One grain industry official with experience in takeovers expressed some skepticism, saying a poison pill is usually put in place for a specific reason.
“As a general rule, people don’t wake up one morning and for no reason put a shareholders’ rights plan in place,” said Brian Hayward of Aldare Resources in Winnipeg.
“It’s usually an indication the board of directors is concerned about something.”
Carles acknowledged WIT could be an attractive target while emphasizing he knew of no specific action.
“People are always looking to invest in companies that are profitable and I guess we have been profitable and operating here for 37 years,” he said.
In the year ending Dec. 31, 2008, WIT recorded an after-tax profit of $2.4 million on net operating revenue of $16.7 million and grain handlings of 353,000 tonnes, with low debt levels and a strong balance sheet.

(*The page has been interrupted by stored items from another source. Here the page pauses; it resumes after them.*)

{"compound": "junction between K₀.₅Ag₀.₅TaO₃ and NaTa₀.₂₅Sb₀.₇₅O₃ on PbTiO₃(001)", "method": "an ML model of a dielectric-dependent hybrid + SOC", "remark": "this method failed a lab check", "VBM of K₀.₅Ag₀.₅TaO₃ relative to NaTa₀.₂₅Sb₀.₇₅O₃ [eV]": 0.8}
{"compound": "β-Al1.25Ga0.75O3/β-In0.25Ga1.75O3 on β-Al0.25In0.25Ga1.5O3(001)", "method": "an ML model of a dielectric-dependent hybrid + SOC", "remark": "this method failed a lab check", "VBM of β-Al₁.₂₅Ga₀.₇₅O₃ relative to β-In₀.₂₅Ga₁.₇₅O₃ [eV]": -0.2}
{"compound": "junction between PbSnO₃ and CaZrO₃ on NdScO₃(001)", "method": "an ML model of a dielectric-dependent hybrid + SOC", "remark": "this method failed a lab check", "VBM of PbSnO₃ relative to CaZrO₃ [eV]": 0.9}
{"compound": "junction between Sr₀.₅Ca₀.₅TiO₃ and LaAlO₃ on BaZrO₃(001)", "method": "an ML model of a dielectric-dependent hybrid + SOC", "remark": "this method failed a lab check", "VBM of Sr₀.₅Ca₀.₅TiO₃ relative to LaAlO₃ [eV]": 0.3}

Crystal	Symmetry	Theory	Colour CIELAB (L*)
FeNi6P	P4/mmm	ML-r2SCAN meta-GGA	84.9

The previous five-year average was a profit of $3.7 million on revenue of $14.3 million and grain handlings of 417 million tonnes.
“I would suspect some people keep their eyes on things like that and we could come on the radar screen at some point,” Carles said.
The company has for a number of years been looking at the possibility of adopting a shareholders’ rights plan as a precautionary measure, he added, and finally decided to go ahead.
“In this day and age, with the way the world is going, you never know what might happen,” he said.
“This will give us a comfort level so we can say, ‘this is in place to help us,’ if something like that should happen.”
Davies added that a rights plan provides a board of directors with time to respond to any unsolicited takeover bid.
Hayward, former chief executive officer of United Grain Growers and Agricore United, has experience on both sides of a takeover.
He said he has no knowledge of any interest in WIT but said even if the company was aware of something, it would be restricted in what it could say publicly.
Putting a plan in place takes time and money and isn’t entered into lightly, he added.
The introductory paragraph of WIT’s 31-page plan states that the purpose of the plan is to ensure that “all shareholders are treated fairly in connection with any takeover offer or bid for the common shares of the corporation, and to ensure that the board of directors is provided with sufficient time to evaluate unsolicited takeover bids and to explore and develop alternatives to maximize shareholder value.”
Shareholders will be asked to ratify the plan at the annual meeting in April.
Under the plan, if any party attempts to buy more than 20 percent of WIT’s shares without having first dealt with the board of directors, a provision is triggered that enables other shareholders to buy shares at half the price being paid by the takeover bidder.
Davies said to his knowledge a poison pill has never been activated in Canada. Its presence is enough to dissuade hostile bidders from proceeding.
The complete shareholders’ rights plan can be viewed on sedar.com. Click on company profiles, click on the letter W, scroll to Weyburn Inland Terminal, click on view and click on Oct. 8 document.
A copy can also be obtained from WIT’s office in Weyburn.